__What you have to do__. Using the records below, give again exactly the lines from the line that contains "structure | -38.84 |" through the line that contains "According to PET-OMAD-S", both ends included, and only those.

################

- monoclinic CuHgO2 (space group C2/m), start: HSE06: spin-polarised G0W0@HSE06 (with r²SCAN+U's spin-orbit coupling added) Eg (HSE06+G0W0+SOC) 2.99 eV, conduction-band-edge exchange splitting ΔEex (G₀W₀/HSE06 + SOC) 0.00 eV, onset of unoccupied d states measured from EC (G0W0+SOC, HSE06 starting point) 0.53 eV
- rhombohedral MgFeHfVO6 (space group R3), start: HSE06: spin-polarised G0W0@HSE06 (with r²SCAN+U's spin-orbit coupling added) Eg (HSE06+G0W0+SOC) 2.80 eV, conduction-band-edge exchange splitting ΔEex (G₀W₀/HSE06 + SOC) 1.79 eV, onset of unoccupied d states measured from EC (G0W0+SOC, HSE06 starting point) 0.00 eV
- monoclinic Cu2Zn2MnSnO6 (space group Pm), start: HSE06: spin-polarised G0W0@HSE06 (with r²SCAN+U's spin-orbit coupling added) Eg (HSE06+G0W0+SOC) 2.06 eV, conduction-band-edge exchange splitting ΔEex (G₀W₀/HSE06 + SOC) 0.00 eV, onset of unoccupied d states measured from EC (G0W0+SOC, HSE06 starting point) 4.21 eV
- monoclinic Rb2Fe2O3 (space group Cm), start: HSE06: spin-polarised G0W0@HSE06 (with r²SCAN+U's spin-orbit coupling added) Eg (HSE06+G0W0+SOC) 3.45 eV, conduction-band-edge exchange splitting ΔEex (G₀W₀/HSE06 + SOC) 0.00 eV, onset of unoccupied d states measured from EC (G0W0+SOC, HSE06 starting point) 1.14 eV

Calculated properties

Formula  Space group  Case  Theory  Theoretical Eg [eV]
SnGeSi2O8  Cmm2  -3% biaxial strain in the (001) plane  LAK  3.88
ordered In0.5Sc0.5N  P3m1  -  r²SCAN  1.83
Si1 Sn2  Imma  -0.5% uniaxial strain along [010]  r²SCAN  0.00
Al1 Cu1 Ir1  F-43m  -  r²SCAN  0.00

{"formula": "O dangling bond with three Hf back bonds close to the interface of amorphous HfO₂ on monolayer MoS₂", "case": "1.8 Å into the amorphous HfO2 from interface 1, total charge 0, reaction: O-H + H′2 → O-H′ + HH′", "xc": "RPBE", "remark": "one path at one site in one model; not checked against measurements", "activation energy of the forward reaction [eV]": 1.01, "reverse activation energy [eV]": 0.93, "total-energy change from initial to final state [eV]": 0.09}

First-principles data

With GGA-PBEsol, we obtain for Cr7Pt (I4/mmm) (remark: doubtful) a volume of 11.9 Å³ per atom.
With SevenNet-0 (machine-learned potential), we obtain for NbO-type molybdenum mononitride a volume of 11.7 Å³ per atom. As measured, MoN (P63mc) has a volume of 10.01 Å³/atom (diffraction).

| compound | space group | theory | remark | E_mix (ref. Pd3Ag4 and Pd3Hg4, both Immm) [meV/atom] |
|---|---|---|---|---|
| Hg2Ag2Pd3 | C2/c, monoclinic | WC | doubtful: it includes the strain energy of another functional's geometry | -65.86 |
| Pd3AgHg3 | C2/m | r2SCAN | doubtful: the cell and its end members may not have kept one structure | -38.84 |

According to PET-OMAD-S (machine-learned potential), HfZrAu2 (P4mm) has a bulk modulus of 137 GPa.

{"compound": "Hf₂IrAl₃", "space_group": "P6₃/mmc, No. 194", "method": "r2SCAN meta-GGA", "C_abs/V of a small sphere in water (400–700 nm) [μm²/μm³]": 14, "C_abs/V of a small sphere in water (700–1350 nm) [μm²/μm³]": 5.1}
{"compound": "Tl₂RuBr₆", "space_group": "P4/mnc, No. 128", "method": "r²SCAN+rVV10", "atomic volume [Å^3/atom]": 29.1}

First-principles data

Formula	Space group	Case	Method	Calculated band gap [eV]	experiment
orthorhombic perovskite BaZrS3(100)	-	7.1 Å thick	HSE06@PBE	2.8	bulk BaZrS3 (perovskite, Pnma): band gap = 1.73 eV (direct, UV-Vis and photoluminescence)
Bi1 Sb3 Te6	-	two-dimensional crystal	GGA-PBE	0.7	-
orthorhombic Ag1 In1 Sn1(010)	Amm2	8.7 Å thick	GGA-PBE	0.0	-
orthorhombic C1 Hf1 N2 Nb2(001)	Immm	9.4 Å thick	GGA-PBEsol	0.0	-
In4AlP3As2	P1	-	HSE06@PBE	1.0	-
monoclinic Mo3 S1 Se5	Cm	-	HSE06@PBE	1.2	-
Zr2CN	C2/m	(010) surface, 6.6 Å film	GGA-PBE	0.0	-
triclinic Ga1 In2 Se3	P1	two-dimensional crystal, number of layers: 1	DFT-LDA	1.6	-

################

__Exercise solution__.
| Pd3AgHg3 | C2/m | r2SCAN | doubtful: the cell and its end members may not have kept one structure | -38.84 |

According to PET-OMAD-S (machine-learned potential), HfZrAu2 (P4mm) has a bulk modulus of 137 GPa.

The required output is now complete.